When Chicago meatpacking magnate Sylvester Marsh originally presented his idea for a railway to the top of the Rockpile, the state legislature told him that he might as well “build a railway to the moon.” Sometimes it feels like you are climbing that high as you sit in the rickety vintage railway cars as they make their 30-degree ascent up to the top of the peak.
The railway first opened in 1869, and it was the first in the world to employ toothed gears, or cogs, that meshed with a pinion on the track to prevent the train from slipping backward. When it opened, the Mount Washington Cog Railway immediately stole the thunder of the carriage road in Pinkham Notch . These days, the Auto Road  is more popular, but the railway railway (Base Rd., off Rte. 302, Bretton Woods, 603/278-5404 or 800/922-8825, www.thecog.com , Jul.–Oct., $59 adults, $54 seniors, $39 children 4–12, free children under 4) is a more relaxing and romantic—as well as more expensive—way to climb to the top.
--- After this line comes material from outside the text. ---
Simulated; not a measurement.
{"pair": "Cl–Kr", "atomic_numbers": [17, 36], "series": ["Short-range repulsion between Cl and another atom", "Short-range repulsion between Kr and another atom"], "about": "The energy of two neutral atoms as they're pushed together, over that of the separate atoms in the same method. It sets how an ion scatters and slows in plasma etching, sputtering and implantation. Each value is that of the lowest electronic state found with the nuclei at rest. A real collision can be too fast to stay in that state, and can eject electrons, and in a solid the neighbours change the last few eV.", "method": "All-electron calculations in PySCF, spin-unrestricted, with scalar relativity (spin-free X2C), Gaussian nuclei, density fitting and no spin–orbit coupling. The basis is Dyall's uncontracted all-electron triple-zeta one, to which we added even-tempered diffuse functions, and d and f functions in its gaps. It has no counterpoise correction. Of the functionals, r²SCAN is the main one, and only ωB97M-V has a term for dispersion.", "search": "At each distance r²SCAN searched the spins and the numbers of filled σ, π, δ and φ orbitals, in the like double-zeta basis, with real orbitals and the symmetry C2v. It moved one electron at a time, tried the neighbouring distances' configurations and orbitals, and tried opposite spins on the two atoms. The other methods ranked up to twelve of its configurations within 2 eV of its lowest, in that basis. Its own lowest few and each of theirs were then run in the triple-zeta basis, where each method gives its lowest. They all start from r²SCAN's orbitals, so they can miss a state that it puts higher or lacks, as where Hartree–Fock would part the two spins further, or slide into another of the same symmetry. For each free atom, up to eight within 2 eV were run in every method. A d-block atom was also run from every high-spin filling of its s and d orbitals, and of their hybrids. Under about 100 eV, Hartree–Fock then made a like search of its own for the pair, and gives the lower of its two results. MP2 and CCSD(T) weren't run on that search's states.", "correlated_methods": "CCSD(T) is unrestricted MP2 in the triple-zeta basis, plus the difference between CCSD(T) and MP2 in the double-zeta one, without its highest empty orbitals. For the pair it's the lowest over the configurations that are lowest in r²SCAN, ωB97M-V or MP2. A run with an amplitude over 0.6 has broken down, and isn't counted, for the pair or for an atom. CCSD(T) also needs the same Hartree–Fock determinant in both bases. So under 100 eV it isn't given where a jump in the difference between their MP2 correlation energies suggests otherwise, as at about 0.2% of points. MP2 and CCSD(T) correlate the outer 25 of the 53 electrons, and are given only at distances where a gap still lies between those and the rest. In MP2 tests of four heavy pairs that freeze shallow shells, that raised the repulsion by up to 4% at 20 to 110 eV, and by up to 16% at a few eV.", "formulas": "ZBL, Kr–C and Molière aren't calculations of this pair. They're the general screened Coulomb formulas that simulators of sputtering and implantation use, with the last two on Firsov's screening length, as in SDTrimSP's manual (Mutzke et al., report IPP 2019-02).", "numerical_checks": "A sample of 87 pairs was searched again, about twice as widely. Atoms with open d shells are the hardest to search, and there is one such atom in 38 of those pairs, and two in 13. Of the sample's 1810 distances, the second search was over 0.05 eV lower at 5 (at worst by 0.08 eV, for Mg–La at 2.2 Å, or 4% of its energy of 2.11 eV), and the first at 4 (at worst by 0.12 eV, for Br–Zr at 2 Å, or 7.1% of its energy of -1.67 eV). At 24 test geometries of 12 pairs, a much finer grid, exact integrals on the same density, and dropping fewer nearly dependent functions each moved r²SCAN's repulsion by at most 0.004 eV, and at most 0.7%.", "lab_check": "This sort of pair hasn't been checked against measurements, which we have only for pairs of noble gases. Pairs of noble gases missed our check against 26 curves of 14 pairs, which were fitted to the scattering of fast beams between 1954 and 1974, and mostly come from one review (Leonas, Sov. Phys. Usp. 15, 266 (1973)). At the middles of those curves, from 0.4 to 78 eV, r²SCAN's closest approach is off by a mean 5.4% (the mark was 5%, the signed mean is +3.7% and the worst 13%), CCSD(T)'s by 5.4% and the ZBL formula's by 9.7%. In its changes between pairs, of a mean 0.61 Å, r²SCAN is off by 21% (the mark was a third), with the right sign in 219 of the 222 over 0.1 Å.", "free_atoms_in_r²SCAN": {"Cl": {"spin": 1, "highest_filled_level_eV": -8.44}, "Kr": {"spin": 0, "highest_filled_level_eV": -9.65}}, "energies_eV": [{"distance_Å": 0.2, "r²SCAN": 11272.4, "LDA": 11250.1, "PBE0": 11268.5, "ωB97M-V": 11274.0, "Hartree–Fock": 11289.1, "ZBL": 11037.4, "Kr–C": 10999.6, "Molière": 10674.3}, {"distance_Å": 0.25, "r²SCAN": 6906.5, "LDA": 6889.5, "PBE0": 6903.5, "ωB97M-V": 6908.0, "Hartree–Fock": 6917.5, "ZBL": 6818.5, "Kr–C": 6865.9, "Molière": 6801.5}, {"distance_Å": 0.3, "r²SCAN": 4494.8, "LDA": 4480.8, "PBE0": 4492.5, "ωB97M-V": 4496.3, "Hartree–Fock": 4503.6, "ZBL": 4457.5, "Kr–C": 4534.8, "Molière": 4627.7}, {"distance_Å": 0.35, "r²SCAN": 3095.0, "LDA": 3082.7, "PBE0": 3093.0, "ωB97M-V": 3096.3, "Hartree–Fock": 3103.2, "ZBL": 3038.9, "Kr–C": 3117.2, "Molière": 3296.3}, {"distance_Å": 0.4, "r²SCAN": 2233.3, "LDA": 2222.0, "PBE0": 2231.8, "ωB97M-V": 2234.7, "Hartree–Fock": 2242.7, "MP2": 2239.5, "CCSD(T)": 2240.3, "ZBL": 2140.9, "Kr–C": 2208.7, "Molière": 2426.0}, {"distance_Å": 0.45, "r²SCAN": 1643.3, "LDA": 1633.1, "PBE0": 1642.2, "ωB97M-V": 1644.6, "Hartree–Fock": 1653.6, "MP2": 1649.4, "CCSD(T)": 1650.3, "ZBL": 1548.7, "Kr–C": 1603.2, "Molière": 1828.6}, {"distance_Å": 0.5, "r²SCAN": 1201.3, "LDA": 1193.8, "PBE0": 1200.4, "ωB97M-V": 1202.5, "Hartree–Fock": 1207.0, "MP2": 1204.7, "CCSD(T)": 1205.2, "ZBL": 1144.9, "Kr–C":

The Mount Washington Cog Railway runs year-round, with hourly trips during the summer and winter and a limited schedule in the spring and fall. Round-trip takes about three hours, and is accompanied by a guided narration that explains the natural features of the valley as well as the history and technology of the railway itself. A museum at the base station includes Old Peppersass, the first locomotive to make the climb.